Regarding "how to programmatically determine the column indices of the PCs", I'm not 100% sure I understand what you want, but if you just want to say for column "finalmark", grab its contribution to PC3 you can do the following:
library(tidyverse)
# make a tidy table of all column names in the original df with their contributions to all PCs
contribution_df <- map_df(set_names(1:5), ~factoextra::facto_summarize(df.princomp, element = "var", result = "contrib", axes = .x), .id = "PC")
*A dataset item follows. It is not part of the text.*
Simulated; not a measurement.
{"formula": "Sc4AuC2As", "space_group": "P-6m2", "property": "band gap", "method": {"name": "HSE06, without phonons or spin–orbit coupling", "program": "dft", "known_error": "In our tests HSE06 closed several narrow gaps, of up to 0.3 eV, and an optical one of 0.75 eV. A zero can also be false where the real crystal has a lower symmetry."}, "caution": "The crystal's structure or ground state is in some doubt; see the notes after the results.", "structure": {"cell": {"a": 3.432, "c": 12.994}, "sites": [["Sc", "2g", 0, 0, 0.352], ["Sc", "2h", "1/3", "2/3", 0.1653], ["Au", "1a", 0, 0, 0], ["C", "2i", "2/3", "1/3", 0.252], ["As", "1d", "1/3", "2/3", 0.5]], "relaxed_in": "r²SCAN", "starting_structure": "a calculated one from the Open Quantum Materials Database"}, "values": {"band_gap_eV": 0.0}, "ground_state": {"method": "r²SCAN", "program": "dft", "energy_above_hull_meV_per_atom": 83, "band_gap_eV": 0.0, "band_gap_with_spin_orbit_eV": 0.0, "magnetic_order": "ferromagnetic", "kind_of_order_is_decided_in_this_method": false}, "notes_on_the_results": {"notes": ["Neither spin has a gap at the Fermi level in HSE06.", "The remaining notes are on the crystal's structure and ground state.", "DFT often gives a metal weak moments that the real one lacks, so this one's may not be real."]}, "run_times": {"this_property": ["HSE06 single point with band energies (8 atoms, 192 k-points, bands at 6 k-points, spin-polarised): 1.9 min on 16 vCPUs (AMD EPYC)."]}}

# get the contribution of column 'finalmark' by name
contribution_df %>%
filter(name == "finalmark")
# get the contribution of column 'finalmark' to PC3
contribution_df %>%
filter(name == "finalmark" & PC == 3)
# or, just the numeric value of contribution
filter(contribution_df, name == "finalmark" & PC == 3)$contrib
BTW I think ID in your example is treated as numeric instead of factor, but since it's just an example I'm not bothering with it.